Your Opinion About What Copyright Law Should Be Won’t Help
I don’t know if Habib was represented by counsel, be he ought to have advised to shut up and apologize. Still, the reason I thought this case worth mentioning is that the defenses argued do resemble the kind of assumptions about copyright that one sees in the digital ether all the time. For instance, Habib apparently noted that Prince’s copyrights do not cover the live performances at the concerts, which is true, except that his capturing and uploading said performances is called bootlegging. He likewise offered his own legal theory that he is the only copyright owner of the videos—as if that ownership somehow extends to Prince’s music and performances as captured in his recordings.
Little surprise of course that Habib also attempted a fair use defense without a net, positing that his videos are “transformative in nature because [he] specifically chose the vantage point to record from and alternated between shots of the performance and reactions from the crowd.” He also argued that capturing banter from the crowd and adding commentary on his channel like “AMAZING” rendered his use “transformative.” Both crazy and far from the mark on fair use, these amateur theories are typical of the kind of post-Lessig “remix culture” confusion that still gets users into unnecessary trouble.
I think my favorite among Habib’s fair use defenses (under the third factor considering amount of the work used) is described in the Court opinion thus: “Habib argues that the third factor weighs in his favor because his videos, in aggregate, add up to ‘approximately 17 minutes” of run-time, which he contrasts with the “approximately 6 hours’ total of the two Prince concerts he attended.” By that logic, why stop with a mere 6 hours of concert time? Why not contrast those 17 minutes against Prince’s entire career until Habib’s videos represent some fraction of a percent of Prince’s oeuvre?
Because that’s not how copyright law works, and it is certainly not how the third fair use factor works. This prong of the defense looks at the amount and substantiality of the use of a single work and weighs that use in context to the purpose of the use assessed under the first factor. How large the author’s catalog, how long his career, or how much money he has earned to date has no bearing on these considerations. Habib should have been restrained for his own good from making such an off-the-mark defense; nevertheless, his meanderings are typical of the general assumption that copyright enforcement is somehow not implicated (or is automatically mitigated) by the fact that the infringer is apparently “small potatoes” in the scheme of things.

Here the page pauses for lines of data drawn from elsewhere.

Surrogate-model predictions for materials that may not exist:

Y3Al4Ga3Co2O18 (Cmmm) / ML-HSE06 / estimated band gap: 4.35 eV
LiSrCoF6 (P21/c) / ML-HSE06 / estimated band gap: 4.34 eV
C3H4CuN3S (C2/c) / ML-HSE06 / estimated band gap: 3.77 eV
LaYGa2O6 (Pmn21) / ML-HSE06 / estimated band gap: 5.58 eV
CaBe5P4 (P63mc) / ML-HSE06 / estimated band gap: 0.91 eV
Zr4InAlN2 (P-6m2) / ML-HSE06 / estimated band gap: 0.00 eV
TmLiGe (P-62m) / ML-HSE06 (remark: 4f levels left out) / estimated band gap: 0.00 eV
Y2BiS (R-3m) / ML-HSE06 / estimated band gap: 0.00 eV
La2FePdN (P4/mmm) / ML-HSE06 / estimated band gap: 0.00 eV
NdAlGe2O7 (Cmc21) / ML-HSE06 (remark: 4f levels left out) / estimated band gap: 5.07 eV
BaY2S3 (Immm) / ML-HSE06 / estimated band gap: 0.00 eV
MnAs4SeS6 (Pm) / ML-HSE06 / estimated band gap: 1.59 eV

Don’t be like Habib. Do not invent legal theories based on a smattering of blogs (not even this one), and do not file DMCA counter-notices without a very solid argument that your right to use the work is covered by the exceptions in copyright. And those cautions go double if the claimant happens to be the Estate of Prince!
Well put. I can’t count the number of times people have told me – with great certainty – that a piece of music is not an infringement if less than seven notes of the melody are the same; if the chords are different; if it’s at a different tempo or in a different key, etc. Bottom line is if you don’t actually know copyright law don’t act like you do.
Thanks for reading and commenting, Michael.